Volume 20, Issue 2 (June 1997)
A Flow Pump System for Assessing Clay Barrier-Permeant Compatibility
This paper presents the performance, reliability, and features of a hydraulic conductivity, k, testing equipment specially designed and fabricated for clay barrier-permeant compatibility studies. The key component of the equipment is a flow or infusion/withdrawal pump that is used to deliver a constant and continuous flow of permeant at some prescribed rate through two stainless steel syringes to a soil specimen. The pump has a switch that allows the motor direction to be changed to allow one syringe to empty while the other is filling. This provides an uninterrupted flow of permeant to the specimen, unlike most traditional testing equipment that requires complete stoppage of permeation in order to provide a fresh supply of permeant.

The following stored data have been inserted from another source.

- rutile-type O<sub>2</sub>Ru, neutral interstitial N atom, biaxially strained by +1% in the (001) plane, cell of 24 atoms: PBEsol displacement d<sub>max</sub> of the most displaced host atom 0.987 Å
- Ag<sub>3</sub>Br<sub>2</sub>I [P-3m1, no. 164]: PBEsol calculated largest energy gap near the Fermi level 0.476 eV, calculated energy of the lowest unoccupied state relative to the highest occupied state 0.476 eV
- IrPt [P4/mmm]: PBE volumetric mass density 21.36 g/cm^3, mean NN distance 2.767 Å, average bond length from Pt to its 12 closest atoms 2.772 Å, average bond length from Ir to its 12 closest atoms 2.772 Å
- ordered Mg<sub>0.5</sub>Zn<sub>0.5</sub>O [P3m1, no. 156], neutral vacant O site (next to 1 Mg and 3 Zn), 36 atoms per supercell: PBEsol average outward displacement of the defect's nearest neighbors -0.131 Å, displacement d<sub>max</sub> of the most displaced host atom 0.230 Å
- Cu<sub>3</sub>In<sub>2</sub>O<sub>6</sub>Sc [P-3m1, no. 164]: PBEsol a 3.273 Å, unit-cell parameter c 17.22 Å
- In3GaTe2Se2 [C2], (100) surface, 4.1 Å film: LDA ionization potential 5.43 eV
- Ir5Co3Al8 [Amm2], Pd substituting for Ir (site 2 of 5), 20% Pd: PBE density of states within about 0.4 eV of the Fermi energy 0.365 states/eV per atom
- Br<sub>3</sub>CsSr [Pnma, no. 62]: WC calculated VBM–CBM gap 4.79 eV
- Y4As2Se3 [P-6m2]: PBEsol cell volume per atom 26.6 Å³ per atom
- O<sub>3</sub>PbS<sub>3</sub>Sb<sub>2</sub> [Cm, no. 8], neutral Pb on the Sb site, 27 atoms per supercell, pure elements as reference: LDA (remark: doubtful: it includes the strain energy of another functional's geometry) defect formation enthalpy ΔH<sub>f</sub> 1.99 eV
- GaAlO3 [R3c]: mBJ calculated largest energy gap near the Fermi level 5.885 eV, calculated energy of the lowest unoccupied state relative to the highest occupied state 5.885 eV [lab value: GaAlO3 (alloy, R-3c): band gap 6.45 eV (film, XPS energy-loss onset)]
- ordered Hf<sub>0.5</sub>Ti<sub>0.5</sub>Si<sub>2</sub> [Amm2, no. 38]: PET-OMAD-S (machine-learned potential) (remark: without LO-TO splitting) highest phonon wavenumber at q = 0 (without LO–TO splitting) 446 cm^-1
- anatase (O<sub>2</sub>Ti), (110) face, slab thickness = 6.7 Å: PBEsol ionization potential 6.54 eV [lab value: O2Ti (anatase, I41/amd): ionisation energy 7.3 eV (valence band maximum relative to vacuum)]
- B2NP [R3m], (11-20) surface, 8.7 Å film: PBE specific surface energy 0.39 J/m²
- Al<sub>4</sub>F<sub>3</sub>N<sub>3</sub> [C2, no. 5]: PBEsol effective mass of electrons 0.35 m_0
- WMoSe4 [Pmmn]: PBE+D3(BJ) (remark: doubtful) effective mass of electrons 0.75 m_0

In some cases, re-establishment of flow pressures can take a long time and therefore affect the attainment of chemical equilibrium and specimen volume changes during compatibility testing. A Plexiglas cell containing an inflatable rubber diaphragm is used in the present equipment as a permeant supply tank to prevent the exposure of the permeant to air, therefore making the equipment particularly suited for testing with volatile organic liquids and redox-sensitive permeants such as acid mine drainage. Furthermore, this cell is connected to a back pressure supply to decrease the time required for the pressure to return to its original value after switching gears. The advantage of the equipment includes a graphic-based data acquisition system that allows test parameters such as hydraulic gradient, hydraulic conductivity, volume change, and room temperature to be continuously monitored and displayed on a computer monitor screen. The performance and features of the equipment are demonstrated with a series of k-tests on clayey soil specimens permeated with water and then with acid mine drainage (AMD). The data indicated that, while AMD did not change k, it may have dissolved some primary soil minerals such as calcite and dolomite, which in turn buffered the pH of the effluent from a specimen permeated with more than ten pore volumes of AMD.